THE TASK: According to the website-scraper migration notes, from which path should defaultOptions now be imported? Please give only the path.

Module is now pure ESM and cannot be require
d from CommonJS module. Read about ESM modules and how to migrate from CommonJS to ESM
If you're using request object to customize headers, query params, encoding, etc. - it may require some changes (howewer most of options remain the same). Please follow this migration guide to got.
If you're using scrape.defaults
now you need to receive them with
import defaultOptions from 'website-scraper/defaultOptions';
If you're using scrape.plugins
now you need to receive them with
import * as plugins from 'website-scraper/plugins';
Create plugin class which adds saveResource
action
// before
scrape({
resourceSaver: class MyResourceSaver {
saveResource (resource) {/* code to save file where you need */}
errorCleanup (err) {/* code to remove all previously saved files in case of error */}
}
})
// after
class CustomSaveResourcePlugin {
apply(registerAction) {
registerAction('saveResource', ({resource}) => {/* code to save file where you need */})
}
}
scrape({
plugins: [ new CustomSaveResourcePlugin() ]
})
Create plugin class which adds getReference
action
// before
scrape({
updateSources: false
})
// after
class MyGetReferencePlugin {
apply(registerAction) {
registerAction('getReference', () => ({ reference: null }))
}
}
scrape({
plugins: [ new MyGetReferencePlugin() ]
})

DATA SECTION:
Relaxed surfaces of ZnB2O4 (R-3)

Miller indices refer to the conventional cell with roughly a = 12.3 Å, c = 8.0 Å. A slab's termination, or an adsorbate's site, needn't be the most stable one. Unless it was free, the lattice is the bulk crystal's, which may come from another functional.

A (0001) slab (48 B, 96 O and 24 Zn atoms), relaxed in r2SCAN:
168
Lattice="12.2876 0 0 6.1438 10.6414 0 0 0 24.0859" pbc="T T F"
O 4.149 0.398 7.097
O 9.868 3.394 7.097
O 4.415 6.849 7.097
O 12.155 3.054 7.17
O 15.853 9 7.17
O 8.855 9.229 7.17
Zn 11.862 5.121 7.313
Zn 14.21 7.712 7.313
Zn 10.791 8.45 7.313
O 13.695 5.892 7.5
O 10.542 6.477 7.5
O 12.625 8.915 7.5
B 4.681 1.558 7.634
O 8.025 2.061 7.581
B 10.931 2.644 7.562
O 3.916 2.661 7.581
B 8.598 3.274 7.634
B 5.153 5.809 7.634
O 6.49 5.919 7.581
B 16.819 8.145 7.562
B 9.112 10.494 7.562
Zn 13.558 2.332 8.348
Zn 7.528 8.375 8.348
Zn 15.777 10.575 8.348
O 5.83 1.495 8.384
O 8.078 4.301 8.384
O 4.524 4.845 8.384
O 2.144 0.505 8.517
O 10.779 1.605 8.517
O 5.509 8.532 8.517
O 7.717 0.016 8.64
B 7.284 1.396 8.619
B 3.71 3.635 8.619
O 2.299 3.95 8.64
B 7.437 5.61 8.619
O 8.415 6.675 8.64
B 13.852 5.249 8.775
B 9.907 6.662 8.775
B 13.103 9.372 8.775
O 12.435 4.878 9.255
O 10.295 8.075 9.255
O 14.134 8.33 9.255
O 10.223 5.746 9.87
O 14.488 5.98 9.87
O 12.153 9.557 9.87
O 7.588 2.094 9.968
B 11.163 2.119 9.962
O 4.163 3.023 9.968
O 10.625 3.478 10.009
O 6.681 5.524 9.968
O 16.251 7.462 10.009
B 17.159 8.608 9.962
O 9.987 10.342 10.009
B 8.541 10.556 9.962
O 12.602 2.158 10.089
O 7.856 9.29 10.089
O 16.405 9.834 10.089
Zn 5.024 1.232 10.184
Zn 8.709 3.735 10.184
B 11.319 4.799 10.163
Zn 4.698 5.675 10.184
B 14.76 7.403 10.163
B 10.784 9.081 10.163
O 2.052 0.873 10.983
O 10.505 1.34 10.983
O 5.874 8.428 10.983
B 9.871 0.042 11.22
B 1.244 2.072 11.22
B 7.316 8.528 11.22
O 8.405 0.269 11.303
B 7.635 1.519 11.301
O 2.174 3.228 11.303
B 3.642 3.27 11.301
B 7.155 5.852 11.301
O 7.852 7.144 11.303
Zn 13.699 4.988 11.372
Zn 9.758 6.926 11.372
Zn 13.406 9.369 11.372
O 11.765 5.059 11.563
O 14.312 7.659 11.563
O 10.787 8.565 11.563
O 6.21 1.192 11.735
O 4.071 4.668 11.735
O 8.151 4.782 11.735
O 4.137 2.312 12.35
O 8.217 2.426 12.35
O 6.078 5.903 12.35
O 12.811 2.035 12.523
O 7.645 9.171 12.523
O 16.408 10.077 12.523
Zn 2.53 0.169 12.714
Zn 10.877 2.106 12.714
Zn 5.025 8.366 12.714
B 5.133 1.242 12.785
B 8.646 3.824 12.785
O 10.114 3.866 12.783
B 4.653 5.575 12.785
O 16.17 6.826 12.783
O 10.579 10.591 12.783
B 11.043 5.022 12.865
B 14.704 7.053 12.865
B 11.116 9.208 12.865
O 14.07 5.754 13.103
O 10.236 6.221 13.103
O 12.557 9.308 13.103
Zn 7.589 1.419 13.902
B 13.257 2.295 13.923
Zn 3.578 3.359 13.902
Zn 7.264 5.863 13.902
B 7.647 8.655 13.923
B 15.959 10.333 13.923
O 11.973 4.936 13.997
O 14.314 7.901 13.997
O 10.576 8.446 13.997
O 5.607 1.57 14.118
O 13.95 3.616 14.077
O 8.124 4.071 14.118
O 4.7 5.001 14.118
B 13.412 4.975 14.124
B 9.891 7.18 14.124
O 8.444 7.394 14.077
B 13.56 9.127 14.124
O 14.469 10.273 14.077
O 10.088 1.114 14.216
O 2.065 1.348 14.216
O 6.279 8.179 14.216
O 12.141 2.216 14.831
O 16.585 9.406 14.831
O 8.137 9.66 14.831
B 2.38 0.432 15.311
B 10.723 1.845 15.311
B 5.328 8.364 15.311
O 3.873 0.419 15.446
O 9.988 3.145 15.446
O 4.57 7.078 15.446
B 4.851 1.484 15.466
B 8.577 3.459 15.466
B 5.003 5.698 15.466
O 13.797 5.49 15.569
O 10.143 6.59 15.569
O 12.923 9.204 15.569
O 7.764 2.25 15.702
O 4.21 2.793 15.702
Zn 11.017 4.762 15.738
O 6.457 5.599 15.702
Zn 14.942 7.16 15.738
Zn 10.903 9.36 15.738
O 5.797 1.175 16.505
B 7.135 1.285 16.452
B 3.69 3.82 16.452
O 8.371 4.433 16.505
B 13.644 4.45 16.524
O 4.263 5.033 16.505
B 7.607 5.536 16.452
B 9.319 7.242 16.524
B 13.9 9.591 16.524
O 1.745 0.618 16.586
O 10.88 1.203 16.586
O 5.806 8.821 16.586
Zn 12.713 1.973 16.773
Zn 7.64 9.286 16.773
Zn 16.51 10.023 16.773
O 12.42 4.04 16.915
O 9.577 8.507 16.915
O 14.866 8.736 16.915
O 7.873 0.245 16.989
O 2.419 3.701 16.989
O 8.139 6.696 16.989

A (10-10) slab (36 B, 72 O and 18 Zn atoms), relaxed in r2SCAN:
126
Lattice="8.1137 0 0 0 12.2876 0 0 0 26.4046" pbc="T T F"
O 3.41 9.51 7.125
Zn 1.712 9.598 7.842
O 0.713 7.94 7.878
O 0.513 3.841 8.106
B 4.3 9.453 8.081
O 1.653 1.759 8.247
O 5.254 8.399 8.176
B 0.587 2.515 8.491
Zn 7.162 8.591 8.63
O 1.565 5.92 8.866
O 7.841 10.419 8.922
B 1.01 7.202 9.011
B 0.586 4.794 9.111
O 4.404 10.393 9.157
O 7.63 2.052 9.308
O 7.418 5.532 9.293
O 5.142 6.181 9.255
O 2.058 10.882 9.335
B 4.977 7.669 9.488
B 6.141 5.308 9.588
Zn 3.234 5.83 9.808
O 3.623 7.772 9.903
Zn 6.178 10.753 9.929
B 0.684 10.851 9.926
O 3.729 0.264 10.001
O 6.075 0.42 10.041
Zn 1.991 1.146 9.956
B 3.366 11.076 9.963
O 0.687 7.706 10.219
B 4.86 0.986 10.304
B 7.445 1.03 10.286
O 5.776 4.168 10.309
O 0.995 4.147 10.439
O 5.997 8.236 10.363
O 0.372 12.252 10.384
O 3.374 4.189 10.856
O 4.715 2.158 11.035
O 0.688 9.959 11.112
Zn 7.449 3.568 11.198
B 4.709 3.672 11.161
B 1.999 3.71 11.378
B 0.625 8.495 11.429
O 3.39 10.618 11.359
O 7.386 1.719 11.592
O 2.037 2.246 11.608
Zn 3.488 8.701 11.571
B 6.185 8.659 11.774
O 6.085 10.155 11.774
O 7.495 8.229 12.183
O 1.799 8.157 12.268
O 2.379 0.087 12.645
O 5.044 4.001 12.596
O 5.066 8.132 12.65
Zn 0.768 11.206 12.569
O 1.74 4.331 12.672
B 3.409 11.304 12.689
O 7.179 12.049 12.841
B 7.437 1.189 12.942
B 1.996 1.511 12.908
Zn 4.682 1.48 12.933
O 7.438 4.635 12.864
B 6.108 11.071 12.936
O 4.76 11.813 12.979
O 3.354 6.619 13.425
O 0.676 1.509 13.541
B 6.118 4.633 13.497
Zn 3.432 4.664 13.472
B 0.677 4.955 13.463
B 2.005 7.361 13.469
O 0.935 6.382 13.564
O 6.374 1.812 13.732
B 4.705 7.128 13.716
O 3.069 2.143 13.808
O 5.734 6.057 13.76
Zn 7.345 7.225 13.836
O 3.047 10.299 13.755
O 6.315 10.275 14.137
O 0.619 10.203 14.221
O 2.029 8.276 14.631
B 1.929 9.773 14.631
O 6.076 3.898 14.797
O 0.727 4.424 14.812
Zn 4.626 9.73 14.834
B 6.114 2.434 15.027
O 4.724 7.814 15.045
B 7.489 9.936 14.976
B 3.405 2.472 15.243
Zn 0.665 2.576 15.206
O 7.425 8.472 15.293
O 3.399 3.986 15.37
O 4.74 1.955 15.549
O 7.119 1.997 15.966
O 7.741 6.179 16.02
O 2.116 10.196 16.042
O 2.338 1.976 16.096
B 0.669 5.114 16.119
B 3.254 5.158 16.101
O 7.427 10.725 16.186
Zn 6.123 4.998 16.449
O 2.039 5.724 16.363
O 4.385 5.88 16.403
B 4.748 7.355 16.441
B 7.43 7.58 16.478
Zn 1.936 7.678 16.476
O 4.491 10.66 16.502
Zn 4.88 0.314 16.597
B 1.972 0.836 16.817
B 3.136 10.763 16.916
O 0.695 0.611 17.112
O 0.484 4.091 17.097
O 6.055 7.549 17.069
O 2.971 12.251 17.149
O 3.71 8.039 17.248
B 7.528 1.349 17.294
B 7.104 11.229 17.393
O 6.549 0.224 17.539
O 0.273 8.013 17.483
Zn 0.952 9.84 17.774
B 7.527 3.629 17.914
O 6.46 4.385 18.157
O 2.86 10.032 18.228
O 7.601 2.303 18.299
B 3.814 8.979 18.324
O 7.401 10.491 18.527
Zn 6.401 8.833 18.563
O 4.704 8.922 19.28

EXERCISE RESPONSE: website-scraper/defaultOptions